### [Activity]
Which seven counties does the text about dairy farming in North Dakota name as the ones where most of the state's 2015 dairy production was concentrated?

### [Text under study]

Dairy farms getting milked dry

Posted 11/22/16 (Tue)

In 1934 there were more dairy cows in North Dakota than people. A total of 700,000 has slowly but steadily dwindled to about 15,000 today, the equivalent population of Jamestown.

Something can be said about those who kept dairy cows to help feed the family through those difficult years in the Dirty ‘30s.

It was also a time in North Dakota when crops didn’t grow because of the lack of moisture. That lingered for four years and became  known as the Dust Bowl.

So how do you feed 700,000 dairy cows when feed isn’t readily available? Call it Yankee ingenuity. Farmers found ways to make it happen.

So why can’t it be done today? Keeping a dairy is expensive, most everyone knows that. Feed, labor, transportation and veterinary costs don’t allow dairy producers much of a profit margin on the milk they sell.

It’s odd that North Dakota leads the nation in more than 10 crops and ag commisioner Doug Goehring is always quick to point that out during conventions and in private conversations.

Seldom does he talk about the dairy industry perhaps because it’s an embarrassment to a state that prides itself in agriculture.

In 2015, North Dakota was 35th in the nation in dairy production and most of that was concentrated in seven counties; Morton, Emmons, Stark, Logan, Stutsman, Oliver and McIntosh.

It was also in 1934 that all 53 counties had at least one dairy farm. Today, 10 of them don’t have any dairies and 21 others have just one dairy farm in each county.

In recent years, A Dutch family via Canada, and a Canadian family came to North Dakota to start dairies. The Dutch family is reportedly doing well in Foster County while the other moved back to Ontario after a short time working at a large dairy near Parshall that has been vacant more time than not since being built.

The 5-Star Dairy near Milnor, which was once touted as saving the dairy industry in North Dakota, is now bankrupt.

Word on the street is dairy farming is like any other kind of farming, you have to get bigger to stay in business. And when you do that, your labor cost will escalate and overwhelm you.

Is that true, or is that just what everyone else is doing?

A Pennsylvania family recently bought a farm in Emmons County, is milking 70 cows and doing well. Quite a contrast from 1,500-cow dairy in Milnor.

### [Listed entries]
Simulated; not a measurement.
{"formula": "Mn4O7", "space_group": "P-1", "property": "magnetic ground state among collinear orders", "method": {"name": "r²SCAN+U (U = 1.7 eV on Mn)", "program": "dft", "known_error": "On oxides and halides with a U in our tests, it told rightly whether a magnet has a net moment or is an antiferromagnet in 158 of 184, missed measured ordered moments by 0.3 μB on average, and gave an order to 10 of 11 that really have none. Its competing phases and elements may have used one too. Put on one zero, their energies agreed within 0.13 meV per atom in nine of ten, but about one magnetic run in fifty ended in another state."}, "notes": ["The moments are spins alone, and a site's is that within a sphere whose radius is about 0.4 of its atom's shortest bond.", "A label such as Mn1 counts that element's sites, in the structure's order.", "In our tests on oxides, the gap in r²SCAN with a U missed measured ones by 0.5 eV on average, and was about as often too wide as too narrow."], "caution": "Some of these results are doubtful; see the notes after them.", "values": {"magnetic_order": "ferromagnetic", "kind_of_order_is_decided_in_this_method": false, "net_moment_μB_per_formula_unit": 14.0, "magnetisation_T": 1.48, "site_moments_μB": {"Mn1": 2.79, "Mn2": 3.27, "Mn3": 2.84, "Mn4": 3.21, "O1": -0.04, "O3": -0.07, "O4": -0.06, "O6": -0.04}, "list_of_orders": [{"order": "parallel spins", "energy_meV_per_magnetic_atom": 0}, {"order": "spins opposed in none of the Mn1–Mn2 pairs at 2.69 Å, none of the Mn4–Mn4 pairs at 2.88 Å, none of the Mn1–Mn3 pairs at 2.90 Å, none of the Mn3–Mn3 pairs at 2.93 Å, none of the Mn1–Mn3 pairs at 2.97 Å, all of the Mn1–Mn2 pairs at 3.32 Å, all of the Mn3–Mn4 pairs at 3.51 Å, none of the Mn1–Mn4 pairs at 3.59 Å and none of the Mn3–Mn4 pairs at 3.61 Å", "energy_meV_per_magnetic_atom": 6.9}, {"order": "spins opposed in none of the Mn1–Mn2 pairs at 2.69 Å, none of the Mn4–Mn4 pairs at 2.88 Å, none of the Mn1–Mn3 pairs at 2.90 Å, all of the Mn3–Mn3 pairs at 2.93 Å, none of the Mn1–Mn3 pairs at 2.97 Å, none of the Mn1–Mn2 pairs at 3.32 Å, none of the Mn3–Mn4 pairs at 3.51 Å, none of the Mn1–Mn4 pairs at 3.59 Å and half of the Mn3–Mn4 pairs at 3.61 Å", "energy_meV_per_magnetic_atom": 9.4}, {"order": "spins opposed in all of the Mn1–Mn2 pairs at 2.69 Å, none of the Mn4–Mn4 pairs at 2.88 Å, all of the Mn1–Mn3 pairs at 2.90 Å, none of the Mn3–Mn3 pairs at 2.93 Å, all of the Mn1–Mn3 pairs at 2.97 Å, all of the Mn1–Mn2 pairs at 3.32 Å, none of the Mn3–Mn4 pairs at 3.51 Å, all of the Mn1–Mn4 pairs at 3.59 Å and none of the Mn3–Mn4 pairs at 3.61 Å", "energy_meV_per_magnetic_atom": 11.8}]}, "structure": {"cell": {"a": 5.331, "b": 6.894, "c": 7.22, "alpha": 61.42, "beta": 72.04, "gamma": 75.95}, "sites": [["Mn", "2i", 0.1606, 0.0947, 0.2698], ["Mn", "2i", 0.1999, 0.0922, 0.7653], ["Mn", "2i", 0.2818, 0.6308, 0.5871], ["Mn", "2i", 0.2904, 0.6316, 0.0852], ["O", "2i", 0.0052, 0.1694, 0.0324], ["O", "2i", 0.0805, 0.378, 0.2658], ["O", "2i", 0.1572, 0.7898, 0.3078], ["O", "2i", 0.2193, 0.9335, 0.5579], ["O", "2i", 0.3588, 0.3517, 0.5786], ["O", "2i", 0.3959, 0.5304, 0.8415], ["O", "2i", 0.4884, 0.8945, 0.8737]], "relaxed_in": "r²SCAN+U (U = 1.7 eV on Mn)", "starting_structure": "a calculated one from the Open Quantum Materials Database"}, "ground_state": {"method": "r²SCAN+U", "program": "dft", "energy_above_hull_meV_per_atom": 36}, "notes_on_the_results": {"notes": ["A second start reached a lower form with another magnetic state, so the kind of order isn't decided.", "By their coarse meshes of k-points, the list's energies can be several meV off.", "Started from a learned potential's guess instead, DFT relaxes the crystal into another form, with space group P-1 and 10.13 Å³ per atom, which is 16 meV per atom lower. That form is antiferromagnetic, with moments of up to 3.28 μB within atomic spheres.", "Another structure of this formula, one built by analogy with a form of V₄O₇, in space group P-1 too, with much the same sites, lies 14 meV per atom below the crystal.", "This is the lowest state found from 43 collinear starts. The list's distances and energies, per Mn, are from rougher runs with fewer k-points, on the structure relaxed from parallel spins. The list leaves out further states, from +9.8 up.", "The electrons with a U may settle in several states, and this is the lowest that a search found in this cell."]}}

---

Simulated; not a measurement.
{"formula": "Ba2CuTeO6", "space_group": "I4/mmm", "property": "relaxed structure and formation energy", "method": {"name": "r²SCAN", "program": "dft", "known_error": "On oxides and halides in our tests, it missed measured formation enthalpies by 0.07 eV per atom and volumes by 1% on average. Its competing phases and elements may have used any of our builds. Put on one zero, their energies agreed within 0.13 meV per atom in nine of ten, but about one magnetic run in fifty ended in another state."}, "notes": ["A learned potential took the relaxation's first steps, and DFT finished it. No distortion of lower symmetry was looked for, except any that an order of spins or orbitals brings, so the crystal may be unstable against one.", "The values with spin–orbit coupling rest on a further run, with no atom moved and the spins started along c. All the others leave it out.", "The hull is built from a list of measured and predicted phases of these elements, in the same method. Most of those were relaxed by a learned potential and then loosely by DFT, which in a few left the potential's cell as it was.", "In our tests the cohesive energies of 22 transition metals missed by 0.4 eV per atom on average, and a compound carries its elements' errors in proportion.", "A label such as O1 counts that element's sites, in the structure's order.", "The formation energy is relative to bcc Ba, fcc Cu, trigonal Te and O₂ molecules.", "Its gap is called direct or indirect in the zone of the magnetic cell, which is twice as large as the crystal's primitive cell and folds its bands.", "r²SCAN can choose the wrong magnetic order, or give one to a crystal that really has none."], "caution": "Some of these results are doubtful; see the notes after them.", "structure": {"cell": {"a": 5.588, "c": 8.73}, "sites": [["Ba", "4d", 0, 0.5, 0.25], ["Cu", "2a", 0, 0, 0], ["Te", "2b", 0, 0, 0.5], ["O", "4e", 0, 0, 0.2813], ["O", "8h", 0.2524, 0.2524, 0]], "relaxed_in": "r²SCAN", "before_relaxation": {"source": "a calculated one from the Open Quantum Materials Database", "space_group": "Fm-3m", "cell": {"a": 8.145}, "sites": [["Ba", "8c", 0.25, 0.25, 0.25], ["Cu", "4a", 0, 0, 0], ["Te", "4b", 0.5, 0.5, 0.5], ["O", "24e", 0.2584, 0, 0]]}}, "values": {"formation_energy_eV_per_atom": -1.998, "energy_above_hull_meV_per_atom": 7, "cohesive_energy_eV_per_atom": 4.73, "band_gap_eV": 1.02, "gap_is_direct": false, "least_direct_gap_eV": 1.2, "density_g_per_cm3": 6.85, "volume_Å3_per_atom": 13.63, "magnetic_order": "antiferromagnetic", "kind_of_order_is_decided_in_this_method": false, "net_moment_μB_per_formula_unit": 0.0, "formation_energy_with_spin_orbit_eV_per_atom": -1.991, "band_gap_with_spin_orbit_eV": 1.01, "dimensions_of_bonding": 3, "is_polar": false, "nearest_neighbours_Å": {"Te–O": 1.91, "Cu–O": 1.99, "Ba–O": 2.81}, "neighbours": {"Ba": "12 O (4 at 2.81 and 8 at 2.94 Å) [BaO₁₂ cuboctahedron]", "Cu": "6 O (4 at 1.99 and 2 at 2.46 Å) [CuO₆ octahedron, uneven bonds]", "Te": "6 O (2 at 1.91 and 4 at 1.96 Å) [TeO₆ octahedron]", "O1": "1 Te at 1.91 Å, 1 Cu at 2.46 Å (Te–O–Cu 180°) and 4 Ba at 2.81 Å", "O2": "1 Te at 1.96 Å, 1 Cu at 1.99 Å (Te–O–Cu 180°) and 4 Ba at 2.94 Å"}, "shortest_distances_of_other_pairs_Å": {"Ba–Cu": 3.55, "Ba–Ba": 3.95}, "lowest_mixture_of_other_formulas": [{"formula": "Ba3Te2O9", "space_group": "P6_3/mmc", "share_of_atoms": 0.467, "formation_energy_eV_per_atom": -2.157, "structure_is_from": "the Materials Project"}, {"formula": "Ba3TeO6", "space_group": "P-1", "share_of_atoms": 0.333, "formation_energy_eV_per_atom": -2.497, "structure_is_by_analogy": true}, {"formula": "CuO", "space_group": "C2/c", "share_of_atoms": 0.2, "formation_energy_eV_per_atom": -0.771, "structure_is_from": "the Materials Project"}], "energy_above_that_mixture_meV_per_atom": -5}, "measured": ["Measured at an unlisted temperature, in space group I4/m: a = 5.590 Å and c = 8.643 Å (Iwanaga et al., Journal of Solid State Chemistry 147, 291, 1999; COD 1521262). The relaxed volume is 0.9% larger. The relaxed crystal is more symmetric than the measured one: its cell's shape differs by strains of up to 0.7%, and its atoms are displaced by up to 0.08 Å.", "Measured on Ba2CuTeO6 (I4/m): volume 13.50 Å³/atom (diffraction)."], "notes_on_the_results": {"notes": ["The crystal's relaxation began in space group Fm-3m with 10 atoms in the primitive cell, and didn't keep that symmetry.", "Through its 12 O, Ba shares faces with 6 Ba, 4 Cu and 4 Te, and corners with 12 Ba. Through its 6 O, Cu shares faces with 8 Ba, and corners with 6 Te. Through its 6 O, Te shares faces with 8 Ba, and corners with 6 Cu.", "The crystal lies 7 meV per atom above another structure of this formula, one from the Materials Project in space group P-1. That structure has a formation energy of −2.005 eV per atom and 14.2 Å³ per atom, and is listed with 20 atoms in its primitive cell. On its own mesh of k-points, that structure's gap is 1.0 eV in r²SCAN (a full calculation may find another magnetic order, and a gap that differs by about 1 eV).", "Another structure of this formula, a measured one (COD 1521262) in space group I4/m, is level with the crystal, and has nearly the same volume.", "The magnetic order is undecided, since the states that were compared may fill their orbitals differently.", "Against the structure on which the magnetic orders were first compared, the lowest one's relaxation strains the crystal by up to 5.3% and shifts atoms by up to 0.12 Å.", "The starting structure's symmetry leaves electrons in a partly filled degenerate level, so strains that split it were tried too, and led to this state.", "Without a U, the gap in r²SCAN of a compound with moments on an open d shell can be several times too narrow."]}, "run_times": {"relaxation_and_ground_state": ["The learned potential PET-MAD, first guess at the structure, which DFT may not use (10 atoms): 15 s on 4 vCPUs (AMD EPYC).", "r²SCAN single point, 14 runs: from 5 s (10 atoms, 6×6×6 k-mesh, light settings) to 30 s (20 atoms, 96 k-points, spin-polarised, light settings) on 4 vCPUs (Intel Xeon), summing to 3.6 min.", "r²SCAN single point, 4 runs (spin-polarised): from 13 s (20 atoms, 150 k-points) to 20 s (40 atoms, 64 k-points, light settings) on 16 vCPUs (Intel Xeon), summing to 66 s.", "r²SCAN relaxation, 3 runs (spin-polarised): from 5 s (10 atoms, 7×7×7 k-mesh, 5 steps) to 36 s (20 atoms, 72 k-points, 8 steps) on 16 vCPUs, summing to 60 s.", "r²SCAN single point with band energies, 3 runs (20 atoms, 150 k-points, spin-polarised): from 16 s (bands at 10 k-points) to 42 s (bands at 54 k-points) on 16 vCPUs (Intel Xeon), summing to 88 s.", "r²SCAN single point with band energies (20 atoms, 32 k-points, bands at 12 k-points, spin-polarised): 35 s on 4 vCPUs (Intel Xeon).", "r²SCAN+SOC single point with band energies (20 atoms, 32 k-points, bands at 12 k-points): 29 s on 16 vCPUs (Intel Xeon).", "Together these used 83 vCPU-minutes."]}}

### [Task output]
Morton, Emmons, Stark, Logan, Stutsman, Oliver and McIntosh.